Regardless of the longevity of your product, however, the principal remains essentially the same: you’ve got to use some math. This means factoring in not only enough time for a product to be shipped to your 3PL (third party logistics) provider, but also enough time for them to sell it, AND enough time for your customer to consume it.
Packaging is always a consideration with ecommerce, but with food items it must be impeccable. Think about this scenario: you’re shopping for a particular type of trash bag, but all that’s left is a damaged box. Do you buy it? You might, depending on the day and how much you care about that brand.
Now, replace the product with a box of cereal. In this case, fewer people will buy it, even though you know that the inner bag is probably intact. Damaged food is, for many customers, spoiled food. Because of this, sturdy packaging is an absolute must for food sellers. This is especially true when dealing with services like FBA, when kitted items need enough care that they can survive shipping procedures, and adhere to the packaging and prep requirements set by Amazon.
Buying anything online is a funny thing: it requires relinquishing a certain amount of knowledge and replacing it with convenience. Here’s the thing though: you don’t want your customer to feel this way. When listing an item, food or otherwise, detail and precision are key.
Photographs and descriptions matter. You will want to be sure you’ve got appealing high-res photos, both of the packaging and of the product itself. With food products in particular, ingredients are a key part of your brand, so make sure you take photos of those too. Your descriptions should answer questions that a consumer might not be able to answer without the product in front of them: taste, ingredients and what makes your product different.
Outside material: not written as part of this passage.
{"caution": ["In HSE06 and the screened hybrid the perfect sheet's own level for trapped electrons is deeper than this one or within 0.2 eV of it, so in this step the defect holds them little better, if at all."]}}], "agreement_of_the_methods": "HSE06, r²SCAN+rVV10 and rev-vdW-DF2 agree on the sign of the formation energy from the elements, and span 0.47 eV, or 12% of the largest. HSE06, screened hybrid, r²SCAN+rVV10 and rev-vdW-DF2 agree on its charge at mid-gap. From the vacuum, the 4 functionals' (0/-1) levels span 0.49 eV, or 15% of HSE06's gap. From the vacuum, the 4 functionals' (-1/-2) levels span 0.25 eV, or 8% of HSE06's gap.", "states": [{"charge": 0, "method": "HSE06", "net_spin_μB": 0, "structure": "One O lies in the sheet's middle plane, in line with a site of Ga along the normal, with 2 Ga at 1.77 Å. One O lies 0.49 Å inwards from a site of S, with 3 Ga at 1.91 and 1.96 (×2) Å. Of the host's atoms, these have drawn apart: Ga–Ga from 2.46 to 3.46 Å.", "Bader_charges_e": ["O -1.36", "O -1.31"], "one_electron_levels_in_the_gap_eV": {"HSE06": ["3.16: empty, 58% on Ga, 37% on S, 5% on O"], "r²SCAN+rVV10 with spin–orbit coupling": ["2.70 (×2): empty"]}, "nearest_atoms": ["O -1.02 0.60 -0.12", "O 1.02 -0.60 1.72", "Ga -0.80 0.46 -1.87", "Ga -0.63 0.36 1.58", "Ga 1.02 -2.46 1.12", "Ga 2.63 0.33 1.12", "S -0.70 2.51 2.44", "S -0.77 2.65 -2.60", "S -2.53 -0.66 2.44", "S -2.68 -0.67 -2.59", "S 1.08 -0.63 -2.60", "Ga -2.50 3.52 -1.27", "S 4.50 -0.60 2.22", "S 2.76 -3.61 2.22", "S 2.76 2.42 2.19", "S -0.72 -3.61 2.20", "Ga -4.30 0.39 -1.27", "Ga -2.47 3.48 1.21", "Ga -4.25 0.39 1.21"]}, {"charge": -1, "method": "HSE06", "net_spin_μB": 1, "structure": "One O lies in the sheet's middle plane, bridging two atoms, with 2 Ga at 1.77 Å. One O lies 0.42 Å inwards and 0.11 Å sideways from a site of S, with 3 Ga at 1.88 and 1.97 (×2) Å. Around a taken site of S, Ga–Ga has closed from 3.60 to 3.03 Å. Of the host's atoms, these have drawn apart: Ga–Ga from 2.46 to 3.44 Å.", "largest_moments_μB": ["Ga 0.11", "Ga 0.11", "Ga 0.06", "Ga 0.06", "O 0.05", "Ga 0.05"], "Bader_charges_e": ["O -1.36", "O -1.31"], "one_electron_levels_in_the_gap_eV": {"HSE06": ["0.04: up, filled, 64% on S, 35% on Ga", "2.74: up, filled, 59% on Ga, 33% on S, 7% on O", "0.05 (×2): down, filled, 64% on S, 36% on Ga"], "r²SCAN+rVV10 with spin–orbit coupling": ["0.03 (×4): filled", "2.56: filled"]}, "charge_correction_eV": 0.75, "nearest_atoms": ["O -1.03 0.60 -0.06", "O 1.03 -0.60 1.81", "Ga -0.71 0.41 -1.79", "Ga -0.59 0.34 1.64", "Ga 1.21 -2.45 1.15", "Ga 2.72 0.17 1.15", "S -0.63 2.51 2.47", "S -2.50 -0.71 2.46", "S -0.67 2.58 -2.57", "S -2.58 -0.71 -2.57", "Ga -2.38 3.44 1.21", "Ga -2.40 3.47 -1.26", "Ga -4.17 0.33 1.21", "Ga -4.21 0.34 -1.26", "S 2.85 2.33 2.21", "S -0.60 -3.64 2.21", "S 1.17 -0.68 -2.50", "S 2.89 -3.71 2.28", "S 4.66 -0.65 2.28"]}, {"charge": -2, "method": "HSE06", "net_spin_μB": 0, "structure": "One O lies in the sheet's middle plane, bridging two atoms, with 2 Ga at 1.78 and 1.80 Å. One O lies 0.38 Å inwards and 0.35 Å sideways from a site of S, with 3 Ga at 1.81 and 2.03 (×2) Å. Of the host's atoms, these have drawn together: Ga–Ga from 3.60 to 2.56 Å. Of the host's atoms, these have drawn apart: Ga–Ga from 2.46 to 3.37 Å.", "Bader_charges_e": ["O -1.35", "O -1.31"], "one_electron_levels_in_the_gap_eV": {"HSE06": ["0.07: filled, 63% on S, 36% on Ga", "0.13: filled, 64% on S, 35% on Ga", "0.19: filled, 62% on S, 37% on Ga", "2.23: filled, 59% on Ga, 34% on S, 7% on O"], "r²SCAN+rVV10 with spin–orbit coupling": ["0.13 (×2): filled", "0.19 (×2): filled", "2.13 (×2): filled"]}, "charge_correction_eV": 3.06, "nearest_atoms": ["O -1.03 0.60 -0.06", "O 1.03 -0.60 1.89", "Ga -0.53 0.30 -1.74", "Ga -0.52 0.30 1.64", "Ga 1.61 -2.41 1.19", "Ga 2.90 -0.20 1.19", "S -0.46 2.47 -2.57", "S -2.37 -0.84 -2.57", "S -0.46 2.46 2.47", "S -2.37 -0.83 2.47", "Ga -2.18 3.35 -1.27", "Ga -2.18 3.35 1.19", "Ga -3.99 0.21 -1.27", "Ga -3.99 0.21 1.19", "S 3.06 2.16 2.24", "S -0.35 -3.74 2.24", "S 1.35 -0.78 -2.40"], "next_states_found": [{"higher_by_eV": {"HSE06": 0.13}, "net_spin_μB": 0, "structure": "One S lies 0.88 Å outwards and 0.58 Å sideways from a site of S, with 2 Ga at 2.20 and 2.29 Å. From it, that site's other neighbours are 1 Ga at 3.48 Å. One Ga lies 0.09 Å outwards and 0.99 Å sideways from a site of Ga, with 2 S at 2.29 and 2.45 Å and 2 Ga at 2.48 and 2.53 Å. From it, that site's other neighbours are 1 S at 3.23 Å. One O lies 0.20 Å from the sheet's middle plane, bridging two atoms, with 2 Ga at 1.78 and 1.80 Å. One O lies 0.46 Å inwards from a site of S, with 3 Ga at 1.94 (×2) and 1.95 Å. Of the host's atoms, these have drawn apart: Ga–Ga from 2.46 to 3.48 Å. The sheet bends by 0.3 Å across the cell."}]}], "lowest_neutral_shapes_of_the_search": [{"method": "r²SCAN+rVV10, roughly, in the small cell", "above_the_lowest_eV": 0.0, "net_spin_μB": 0, "structure": "One O lies in the sheet's middle plane, in line with a site of Ga along the normal, with 2 Ga at 1.77 Å. One O lies 0.45 Å inwards from a site of S, with 3 Ga at 1.91 and 1.96 (×2) Å. Of the host's atoms, these have drawn apart: Ga–Ga from 2.44 to 3.46 Å."}, {"method": "r²SCAN+rVV10, roughly, in the small cell", "above_the_lowest_eV": 2.18, "net_spin_μB": 0, "structure": "One O lies 0.61 Å inwards and 0.18 Å sideways from a site of S, with 3 Ga at 1.91 and 1.94 (×2) Å. One O lies 0.32 Å beyond the sheet's outer plane of atoms, with 1 S at 1.60 Å and 1 Ga at 1.86 Å. Of the host's atoms, these have drawn apart: Ga–S from 2.33 to 3.10 Å."}], "run_times": ["r²SCAN+rVV10 single point in our DFT code (48 atoms): 14 s on 4 vCPUs (AMD EPYC).", "r²SCAN+rVV10 rough relaxations of the search, up to eight in turn, in our DFT code, 14 runs (49 atoms): 103 to 1,815 s each on 4 vCPUs (AMD EPYC, Intel Xeon).", "relaxations with a learned potential, and not DFT (49 atoms): 8 s on one shared H100.", "relaxations with the learned potential PET-MAD, and not DFT (49 atoms): 138 s on 16 vCPUs (AMD EPYC).", "r²SCAN+rVV10 single point in our DFT code, 5 runs (144 to 145 atoms): 40 to 186 s each on 16 vCPUs (AMD EPYC, Intel Xeon).", "r²SCAN+rVV10 relaxation in our DFT code, 10 runs (145 atoms): 105 to 865 s each on 16 vCPUs (AMD EPYC, Intel Xeon).", "HSE06 single point in our DFT code (144 atoms): 17 s on one H200.", "HSE06 relaxation in our DFT code, 8 runs (145 atoms): 14 to 38 s each on one H100.", "HSE06 search for a lower electronic state in our DFT code, 3 runs (145 atoms): 51 to 58 s each on one H100.", "r²SCAN+rVV10 search for a lower electronic state in our DFT code, 3 runs (145 atoms): 145 to 808 s each on 16 vCPUs (AMD EPYC, Intel Xeon).", "screened hybrid single point in our DFT code (144 atoms): 36 s on one H200.", "screened hybrid single point with a search for a lower electronic state in our DFT code, 3 runs (145 atoms): 64 to 129 s each on one H100.", "rev-vdW-DF2 single point in our DFT code (144 atoms): 67 s on 16 vCPUs (AMD EPYC).", "rev-vdW-DF2 relaxation with a search for a lower electronic state in our DFT code, 3 runs (145 atoms): 123 to 286 s each on 16 vCPUs (AMD EPYC, Intel Xeon).", "r²SCAN+rVV10 spin–orbit single point in our DFT code (144 atoms): 14 s on one H200.", "r²SCAN+rVV10 spin–orbit single point with a search for a lower electronic state in our DFT code, 3 runs (145 atoms): 14 to 42 s each on one H100."]}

Descriptions should not only be enticing, but they must also draw in customers via search. This means looking through your competitors and writing your descriptions accordingly. Your title, bullet points, and product description should be chalked full of keywords that will result in your target audience finding you, while still being easy to read. Next, find additional keywords that are not present in your copy and program them into the back end of your listings under Search Terms.
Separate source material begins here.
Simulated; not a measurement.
{"material": "amorphous As₃₄Ge₃₀Te₃₆", "nominal_atomic_percent": {"As": 34.0, "Ge": 30.0, "Te": 36.0}, "how_its_cells_were_made": "A learned potential (a NEP) cooled 6 melts of about 100 atoms (starting temperature 1200 K) at 0.7 K/ps, under 0.3 GPa, and another, PET-MAD, annealed them. VASP, in r²SCAN+rVV10 without spin, then relaxed each glass's atoms and volume at 0 K. The melts were cooled under a load, which was chosen to bring six trial glasses near their measured densities. So fast a quench leaves more disorder than a real glass has, and the composition may really crystallise or unmix.", "cell": "Number 6 of 6. One cell's values scatter about the glass's.", "atoms_in_the_cell": {"As": 34, "Ge": 30, "Te": 36}, "structure": {"method": "A learned potential's quench, last relaxed in r²SCAN+rVV10 by our DFT code.", "cubic_cell_side_angstrom": 14.428, "positions_angstrom": {"As": [[1.48, 1.85, 8.58], [10.7, 3.53, 13.86], [1.47, 8.46, 0.17], [9.7, 8.0, 7.89], [11.48, 6.57, 9.07], [1.0, 6.56, 1.72], [12.07, 11.83, 2.78], [7.73, 5.06, 1.99], [12.19, 8.39, 1.74], [6.38, 7.46, 12.22], [3.39, 6.72, 9.94], [0.67, 8.09, 7.03], [5.46, 6.81, 0.99], [0.07, 2.14, 12.61], [8.48, 9.71, 9.2], [3.57, 7.77, 4.64], [4.99, 1.4, 7.19], [8.72, 9.7, 2.72], [8.7, 4.84, 12.95], [1.09, 9.85, 3.76], [8.95, 1.92, 0.26], [1.07, 10.56, 1.43], [11.1, 4.99, 1.45], [3.58, 3.12, 8.26], [4.78, 9.36, 12.4], [2.39, 1.47, 12.31], [2.8, 8.9, 10.97], [3.5, 13.82, 6.8], [2.71, 4.58, 6.49], [2.45, 5.87, 3.56], [13.07, 10.54, 0.92], [6.08, 4.25, 3.62], [7.16, 3.61, 0.03], [1.25, 0.31, 6.63]], "Ge": [[5.48, 8.12, 3.08], [2.25, 0.24, 3.01], [8.25, 9.04, 11.62], [4.25, 5.04, 2.16], [9.6, 3.81, 2.96], [12.03, 7.41, 11.38], [8.27, 12.51, 7.57], [8.21, 11.74, 3.96], [10.67, 2.42, 10.92], [9.42, 1.27, 2.79], [9.82, 1.1, 5.56], [5.98, 6.84, 9.9], [9.79, 11.69, 0.57], [4.11, 1.19, 1.71], [1.76, 12.43, 10.02], [1.64, 6.09, 8.15], [12.82, 12.69, 11.43], [12.67, 3.34, 5.11], [2.67, 0.34, 10.14], [8.34, 13.24, 11.4], [13.08, 8.39, 8.46], [9.52, 0.76, 12.54], [11.06, 9.64, 3.64], [3.91, 8.6, 0.2], [2.23, 13.9, 13.68], [5.09, 0.65, 9.61], [10.49, 0.75, 9.06], [8.26, 3.4, 10.91], [14.06, 7.94, 3.22], [0.42, 4.42, 11.66]], "Te": [[3.62, 12.87, 4.35], [13.29, 3.84, 2.21], [4.94, 10.37, 1.88], [6.18, 12.69, 9.95], [13.63, 6.59, 5.45], [12.14, 0.99, 7.02], [13.13, 5.76, 13.09], [13.49, 0.79, 10.55], [8.2, 0.92, 7.79], [0.46, 14.19, 1.15], [6.22, 8.81, 8.22], [13.94, 11.72, 4.65], [10.32, 8.4, 13.08], [7.68, 5.11, 8.98], [3.11, 3.33, 0.59], [13.96, 12.32, 8.74], [14.02, 4.8, 9.21], [3.3, 10.56, 8.97], [1.51, 2.09, 4.65], [7.73, 7.96, 4.4], [7.76, 11.28, 13.1], [5.97, 2.23, 11.53], [4.7, 13.69, 0.05], [6.02, 1.65, 3.41], [4.79, 6.19, 6.4], [11.27, 13.74, 13.83], [13.57, 9.42, 10.81], [10.18, 12.76, 5.4], [1.44, 11.71, 12.53], [7.86, 13.2, 1.8], [11.45, 9.72, 6.93], [10.44, 12.55, 9.88], [6.38, 11.63, 5.81], [12.12, 1.35, 3.1], [2.93, 5.24, 12.07], [10.21, 4.49, 5.38]]}}, "density": {"method": "The volume that VASP's r²SCAN+rVV10 gave after the learned potential's quench.", "known_error": "It was about 4% under the measured density in 32 chalcogenide glasses and films.", "g_per_cm3": 5.15}, "thermal_conductivity": {"method": "Calculated by the harmonic theory of Allen and Feldman, in r²SCAN+rVV10 without spin, by our plane-wave PAW DFT code. That relaxed the cell's atoms again at its volume, to 0.003 eV/Å, and found its force constants by perturbation theory, at 300 eV and Γ. They were interpolated to 4×4×4 wavevectors. The long-ranged forces of the Born charges are left out in this cell, where the filled and empty levels at that k-point, which may be a defect's, lie within 0.5 eV, and the levels there are smeared by 0.05 eV. A mode's diffusivity sums its couplings to the others by the heat flux, and we gave that sum's delta function a Gaussian's standard deviation of 0.39 meV, which is four spacings of the lower half of the modes. The modes have Bose–Einstein statistics, and the structure is frozen at every temperature. Anharmonicity, the long free paths of sound waves, any electrons' heat and a film's interfaces are left out.", "known_error": "It usually reads low, and it failed its check on changes. For about 35 chalcogenide glasses and films at room temperature, it gave a median of about 0.75 of the measured value, and 0.6 to 1.15 for eight in ten. Most bulk selenides read about 0.7, as did Ge₂Sb₂Te₅, the best-measured film, while one laboratory's films and two Te-rich glasses mostly read high. It followed the changes among bulk Ge–Ga–Se glasses, but among like tellurides it did worse than assuming none. Other temperatures are unchecked, and many such glasses soften or crystallise below 600 K.", "at_300_k_w_per_m_k": 0.14, "along_x_y_and_z_at_300_k_w_per_m_k": [0.148, 0.134, 0.139], "by_temperature_w_per_m_k": {"100 K": 0.129, "150 K": 0.136, "200 K": 0.138, "250 K": 0.14, "300 K": 0.14, "400 K": 0.141, "500 K": 0.142, "600 K": 0.142}}, "run_times": ["r²SCAN+rVV10 relaxation, perturbation theory and Allen–Feldman sums in our DFT code (100 atoms): 929 s on 16 vCPUs (AMD EPYC)."]}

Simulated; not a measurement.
{"formula": "CaMn4O8", "space_group": "R-3m", "property": "magnetic moments under pressure", "method": {"name": "r²SCAN+U (U = 1.7 eV on Mn), from cells of slightly less and more volume with the shape and atoms relaxed, at 0 K", "program": "dft", "known_error": "In our tests of r²SCAN on three strongly magnetic metals, the net moment's fall with pressure was within 12% of the measured one in two of them, but three times too small in YFe₂, and in 29 crystals whose d ln m/d ln V was 1 or more, another meta-GGA found no magnetic order in half, and typically differed by a factor of two in the rest."}, "notes": ["The remaining notes are on the crystal's structure and ground state.", "r²SCAN+U can choose the wrong magnetic order, or give one to a crystal that really has none."], "caution": "Some of these results are doubtful; see the notes after them.", "structure": {"cell": {"a": 5.855, "c": 16.826}, "sites": [["Ca", "3a", 0, 0, 0], ["Mn", "3b", 0, 0, 0.5], ["Mn", "9d", 0.5, 0, 0.5], ["O", "6c", 0, 0, 0.2247], ["O", "18h", 0.1518, 0.8482, 0.1064]], "relaxed_in": "r²SCAN+U (U = 1.7 eV on Mn)", "starting_structure": "a calculated one from the Alexandria database"}, "values": {"log_moment_slope_with_log_volume": 0.37, "hydrostatic_bulk_modulus_GPa": 87.5}, "ground_state": {"method": "r²SCAN+U", "program": "dft", "energy_above_hull_meV_per_atom": 77, "magnetic_order": "ferrimagnetic", "kind_of_order_is_decided_in_this_method": false}, "notes_on_the_results": {"notes": ["With 2% less and more volume (steps of 0.02 in ln V), and the shape and atoms relaxed, in the same magnetic order, the pressure changes by +1.81 and −1.69 GPa, which is a bulk modulus of 87.5 GPa. Each 1% of volume changes a by 0.21% and c by 0.57%.", "The integral of the spin density's size, which is 1.12 μB per atom, changes by −0.75% when squeezed and by +0.74% when stretched, so d ln m/d ln V is 0.37. The net moment changes by +0.015 and −0.014 μB per formula unit.", "Its elastic constants didn't settle whether the structure is mechanically stable, and these results are for it with its symmetry kept.", "The remaining notes are on the crystal's structure and ground state.", "Another structure of this formula, one from the Materials Project in space group P-1, lies 33 meV per atom below the crystal.", "The magnetic order is undecided, since the lowest states are too close to rank with confidence.", "The crystal comes out as a metal with its U, which suits insulators: a U favours moments, and an order of charges or orbitals that would open a gap can be missed."]}, "run_times": {"this_property": ["r²SCAN+U relaxation in a fixed cell, 5 runs (13 atoms, 675 k-points, spin-polarised): from 14 s (1 step) to 31 s (4 steps) on 16 vCPUs (AMD EPYC), summing to 1.7 min."]}}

Since your customer is having the product delivered, online selling is a great opportunity to upsell. Brick and mortar customers have different mindsets. Unless a customer is shopping at Costco, they may not always be open to going home with five of the item they came there for. But with online selling, creating easily accessible options to buy more for a better price can be a great way to increase sales. Secondly, offering Subscribe & Save on Amazon and your own shopping cart can help you gain a loyal customer base and increase monthly sales.
Check out our blog on multi-packs to see if your product is well-suited to this method of sales.
As we get closer to the Summer Fancy Foods Show, we’re going to continue thinking about food – especially the free samples we can’t wait to try. Even more than free samples, we’re excited to meet the people behind the food, and to chat about how our passion for ecommerce and your passion for food, can come together.